Tuesday, 21 January 2014

Close encounters with children's writers, part 6


This year marks the centenary of Tove Jansson, the author of the Moomin books. It will be celebrated worldwide, I believe, with new books, conferences, festivals and exhibitions. I have contributed to the academic bit with an edited special issue of a journal, to be published in summer, just in time for the actual hundredth birthday. But I'd better hurry with my personal reminiscences before the web is drowned in Tove Jansson stuff and nobody has energy to read more.

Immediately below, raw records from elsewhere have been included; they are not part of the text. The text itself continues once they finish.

crystal & method & remark & work of separation [J/m²] \\
\hline
Nb3Ge(100) [Pm-3n]/ZrO2(100) [Pca2_1] stack & r²SCAN+rVV10 & this method failed a lab check: work of separation & 2.59 \\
When unstrained ZnS (6H, P63mc) is measured, the band gap is 3.84 eV. DFT-PBEsol gives 6H-ZnS in P63mc (+1.6% biaxial strain in the (0001) plane) a calculated smallest direct gap of 1.958 eV.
{"compound": "Co1 Cu1 Ru2", "space_group": "P6̄m2", "system": "(112̄0) surface, 6.5 Å film", "method": "PET-OMat-S (machine-learned potential)", "surface energy σ [J m-2]": 2.43}
{"compound": "ZrTa3Ga2", "space_group": "Fmm2", "system": "(110) surface, 6.7 Å film", "method": "r2SCAN meta-GGA", "surface energy σ [J m-2]": 2.35}
{"compound": "Cd2 Mg2 S5 Zn1", "space_group": "Cm", "system": "(010) surface, 4.0 Å film", "method": "DFT (PBEsol)", "surface energy σ [J m-2]": 0.44}
{"compound": "Rb2CaZn2S4", "space_group": "C2/m", "system": "(010) surface, 7.9 Å film", "method": "PET-OMat-S (machine-learned potential)", "surface energy σ [J m-2]": 0.48}
{"compound": "Ge2 Pd3 Pt1", "space_group": "C2/c", "system": "(001) surface, 7.6 Å film", "method": "HSEsol", "remark": "doubtful: it includes the strain energy of another functional's geometry", "surface energy σ [J m-2]": 1.45}
{"compound": "Ag1 Ge2 Hf1", "space_group": "P4/nmm", "system": "(101) surface, 3.6 Å film", "method": "SevenNet-l3i5 (machine-learned potential)", "surface energy σ [J m-2]": 1.27}
{"compound": "Al1 Pt5", "space_group": "P4/mmm", "system": "(110) surface, 9.8 Å film", "method": "MEAM (force field)", "surface energy σ [J m-2]": 2.15}
{"compound": "Au3 Cu2 Pd3", "space_group": "Immm", "system": "(100) surface, 3.9 Å film", "method": "r2SCAN meta-GGA", "surface energy σ [J m-2]": 1.58}
{"compound": "IrCoGe4", "space_group": "P4/mmm", "system": "(101) surface, 13.3 Å film", "method": "HSE06 hybrid DFT", "remark": "doubtful: it includes the strain energy of another functional's geometry", "surface energy σ [J m-2]": 0.96}
{"compound": "IrNi2", "space_group": "I4/mmm", "system": "(001) surface, 20.6 Å film", "method": "HSE12", "remark": "doubtful: it includes the strain energy of another functional's geometry", "surface energy σ [J m-2]": 2.31}
{"compound": "Al1 W1", "space_group": "P4/nmm", "system": "(100) surface, 13.0 Å film", "method": "r2SCAN meta-GGA", "surface energy σ [J m-2]": 2.91}
{"compound": "Al1 Ga1 Se3", "space_group": "R3c", "system": "(112̄0) surface, 6.4 Å film", "method": "r2SCAN meta-GGA", "remark": "doubtful: it includes the strain energy of another functional's geometry", "surface energy σ [J m-2]": 0.32}
{"compound": "CdZn3S2Se2", "space_group": "Cm", "system": "(010) surface, 4.0 Å film", "method": "SOGGA", "remark": "doubtful: it includes the strain energy of another functional's geometry", "surface energy σ [J m-2]": 0.34}
{"compound": "V (vanadium)", "space_group": "Im3̄m", "system": "(112̄0) surface, 10.7 Å film", "method": "HSE06 hybrid DFT", "remark": "doubtful: it includes the strain energy of another functional's geometry", "surface energy σ [J m-2]": 2.61, "measured": "V (bcc, Im-3m): mean surface energy = 2.5 J/m²"}
{"compound": "Pt1 S1 Si1", "space_group": "Pca2₁", "system": "(100) surface, 5.8 Å film", "method": "WC", "remark": "doubtful: it includes the strain energy of another functional's geometry", "surface energy σ [J m-2]": 0.76}
{"compound": "C1 Te2 Y4", "space_group": "C2/m", "system": "(110) surface, 10.9 Å film", "method": "BEEF-vdW", "remark": "doubtful: it includes the strain energy of another functional's geometry", "surface energy σ [J m-2]": 0.99}
{"compound": "Ba2 Mg1 Sr1", "space_group": "P4mm", "system": "(110) surface, 12.0 Å film", "method": "HSE06 hybrid DFT", "remark": "doubtful: it includes the strain energy of another functional's geometry", "surface energy σ [J m-2]": 0.35}
{"compound": "Rh1 Ta1", "space_group": "P2/m", "system": "(001) surface, 11.3 Å film", "method": "TM", "remark": "doubtful: it includes the strain energy of another functional's geometry", "surface energy σ [J m-2]": 2.73}
{"compound": "BaYCo4P4", "space_group": "P4/mmm", "system": "(101) surface, 10.6 Å film", "method": "DFT (PBEsol)", "surface energy σ [J m-2]": 1.40}
{"compound": "TiNb2N3", "space_group": "P-6m2", "system": "(11-20) surface, 8.7 Å film", "method": "r2SCAN meta-GGA", "surface energy σ [J m-2]": 2.93}
{"compound": "Sc2BiSbO8", "space_group": "Cmmm", "system": "(010) surface, 3.5 Å film", "method": "HISS", "remark": "doubtful: it includes the strain energy of another functional's geometry", "surface energy σ [J m-2]": 1.06}
{"compound": "Co1 Pd1 Zn2", "space_group": "P4/mmm", "system": "(110) surface, 6.2 Å film", "method": "DFT (PBEsol)", "surface energy σ [J m-2]": 1.82}
{"compound": "Ir1 Pt1 Si2 Zr2", "space_group": "Pmn2₁", "system": "(010) surface, 13.1 Å film", "method": "DFT (PBEsol)", "surface energy σ [J m-2]": 2.61}
{"compound": "Ba2SbSnP", "space_group": "P21/m", "system": "(010) surface, 9.2 Å film", "method": "DFT-LDA", "remark": "doubtful: it includes the strain energy of another functional's geometry", "surface energy σ [J m-2]": 0.57}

As I have mentioned many times, I am not particularly interested in flesh-and-blood authors, and I have seldom actively tried to meet them unless I had a good reason (such as an interview). Since Tove Jansson lived in Helsinki I couldn't meet her at publisher receptions or the Children’s Book Institute events, where I met many Swedish authors. But it so happened that Staffan wrote a musical together with Vivica Bandler, a famous theatre director and producer, once upon a time Tove Jansson's partner and subsequently a good friend. We were invited to Vivica's birthday party in Helsinki, featuring the cream of Finland's culture, which made me feel very special indeed. It was a relatively small private party, following a huge celebration at the theatre, so inevitably everybody was introduced to everybody else, and when I was introduced to Tove Jansson and explained that I had read her books in Moscow, she clapped her hands and kissed me. She was like that.

About a year later, my colleague Boel Westin defended her doctoral thesis on Tove Jansson, and the study object was the guest of honour. It was a horrible winter day, with sleet and wind, and after the defence and the sparkling I offered to take the defendant and the object home in my car. For some inexplicable reason, I thought that Tove was staying with Boel and drove to her house, opening the back door for Tove and her partner Tuulikki. Tove looked at me with horror: “Are we to go on foot from here?” I realised I'd made a blunder and took them to their hotel. In the evening, at the banquet, I asked Tove to sign three books for my children.

Tove Jansson's eightieth birthday was celebrated loudly in Finland, with a big international conference in Tampere, the location of the Finnish children's books institute. The object of research was there, sitting literally on a throne, crowned with a wreath of flowers. People queued as if in front of royalty, invited one by one to approach, speak and be ushered away. I looked at this and told myself: I have met this wonderful person privately, she has sat in the back seat of my car. Do I really need to stand in line to say some pointless words? And I didn't.